Load DSL is extensible
Rhino DSL framework is extensible. In addition to the specs which framework provides for you, by the way, you can easily add new spec types and materializers thereof to extend the DSL framework. A spec materializer is a component which takes spec instances as input and creates reactive components.
Simulations might have one or more Dsl methods and each DSL method comprises a set of runner methods. Runner methods takes the Spec instances as parameters and materializes them by using spec materializers.

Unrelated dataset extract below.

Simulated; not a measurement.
{"formula": "V5Ge3B", "space_group": "P6_3/mcm", "property": "Raman spectrum", "method": {"name": "harmonic modes at Γ, from force constants by displacements in r²SCAN", "program": "The DFT code, with our own scripts for the modes and their symmetries", "known_error": "In our tests on 8 metals, half of 23 measured Raman lines were met within 2.1%, but three were 13 to 15% off."}, "notes": ["The lines' areas aren't calculated.", "The magnetic order has less symmetry than the atoms, and the modes are averaged over its domains, so any splitting that it causes is left out.", "Scattering by magnons is left out.", "The k-points can move a metal's low modes far: in our tests a denser mesh raised one by half in one metal, and made a large imaginary one real in another."], "caution": "Some of these results are doubtful; see the notes after them.", "values": {"lines_allowed_by_symmetry": 10, "strongest_line_cm-1": null, "strongest_line_percent_of_area": null, "strongest_line_efficiency_1e-9_per_cm_per_sr": null, "total_efficiency_1e-9_per_cm_per_sr": null, "lines": [{"frequency_cm-1": 157, "symmetry": "E1g", "kinetic_energy_and_motion": "Ge 79%, V 21%"}, {"frequency_cm-1": 159, "symmetry": "E2g", "kinetic_energy_and_motion": "Ge 63%, V 37%"}, {"frequency_cm-1": 211, "symmetry": "A1g", "kinetic_energy_and_motion": "Ge 92%"}, {"frequency_cm-1": 222, "symmetry": "E2g", "kinetic_energy_and_motion": "Ge 71%, V 29%"}, {"frequency_cm-1": 228, "symmetry": "E1g", "kinetic_energy_and_motion": "V 95%"}, {"frequency_cm-1": 262, "symmetry": "E2g", "kinetic_energy_and_motion": "V 100%"}, {"frequency_cm-1": 290, "symmetry": "E2g", "kinetic_energy_and_motion": "V 62%, Ge 38%"}, {"frequency_cm-1": 299, "symmetry": "E2g", "kinetic_energy_and_motion": "V 72%, Ge 28%"}, {"frequency_cm-1": 300, "symmetry": "A1g", "kinetic_energy_and_motion": "V 92%"}, {"frequency_cm-1": 326, "symmetry": "E1g", "kinetic_energy_and_motion": "V 84%, Ge 16%"}], "optical_modes_by_where_symmetry_allows_them": {"Raman": "2A1g + 3E1g + 5E2g", "infrared": "3A2u + 5E1u", "neither Raman nor infrared": "3A2g + B1g + 4B1u + 2B2g + 2B2u + 4E2u"}}, "structure": {"cell": {"a": 7.344, "c": 4.902}, "sites": [["V", "4d", "1/3", "2/3", 0], ["V", "6g", 0.2416, 0, 0.25], ["Ge", "6g", 0.5997, 0, 0.25], ["B", "2b", 0, 0, 0]], "relaxed_in": "r²SCAN", "starting_structure": "a calculated one from the Materials Project"}, "ground_state": {"method": "r²SCAN", "program": "dft", "energy_above_hull_meV_per_atom": 9, "magnetic_order": "antiferromagnetic"}, "notes_on_the_results": {"notes": ["In r²SCAN the crystal has no gap, so any laser would be in resonance.", "A separate calculation of its harmonic spectrum, by frozen waves, found no imaginary mode at its own wavevectors.", "The remaining notes are on the crystal's structure and ground state.", "DFT often gives a metal weak moments that the real one lacks, so this one's may not be real."]}, "run_times": {"this_property": ["r²SCAN finite-difference Γ-point phonons with their ground state (18 atoms, 490 k-points, spin-polarised): 80 min on 16 vCPUs (AMD EPYC)."]}}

Let’s have a look at an example spec, SomeSpec which is the spec for executing arbitrary code:
public interface SomeSpec extends Spec {
Spec as(Function<UserSession, String> function);
Function<UserSession, String> getFunction();
}
as() method takes an argument of Function<UserSession, String> which is run by the enclosing runner. The Spec implementation is just a simple builder:
public class SomeSpecImpl extends AbstractSpec implements SomeSpec {
private Function<UserSession, String> function;
public SomeSpecImpl(final String measurement) {
super(Objects.requireNonNull(measurement));
}
@Override
public Spec as(final Function<UserSession, String> function) {
this.function = Objects.requireNonNull(function);
return this;
}
@Override
public Function<UserSession, String> getFunction() {
return function;
}
}
as Spec instances are holding the information which is needed in materialization process, materializers take the information conveyed by specs and transform them into reactive components. A simple materializer which takes the Spec instance and produces a Mono:
public class SomeSpecMaterializer implements SpecMaterializer<SomeSpec, UserSession> {
@Override
public Mono<UserSession> materialize(SomeSpec spec, UserSession userSession) {
return Mono.just(userSession)
.flatMap(session -> Mono.fromCallable(() -> {
var status = spec.getFunction().apply(session);
return session;
}));
}
}
I hid some details about performance measurement in the implementation to keep the example simple. If you want to throw a look into the full implementation of SomeSpecMaterializer, please follow the link.
Now, you can use your new spec in the DSL:
@Dsl(name = "Some")
public LoadDsl singleTestDsl() {
return Start.dsl()
.run(some("test") ❶
.as(session -> { ❷
session.add("say", "hello world");
return "OK";
}))
.saveTo("result");
}
}
some() method ❶ is just a static factory which creates a new SomeSpecImpl intance for convenience. SomeSpec function takes a session object ❷ as parameter. Sessions are contextual objects to store data. For more information about sessions, please follow the link. That’s it. You have just created your first functional Spec component.
Wrap-up
Load DSL is the domain specific language to implement load and performance tests in Rhino. DSL declares how synthetic load is to be generated whereas the scenario methods contain actual implementation of the load generation process. Load DSL is extensible. You can add your own specs and materializers to create new operations. Furthermore, using Load DSL comes at a price. If your tests are getting more complex, your DSL methods will get longer and readability may suffer from long chained method calls. So, you might prefer to use the Scenario mode, instead.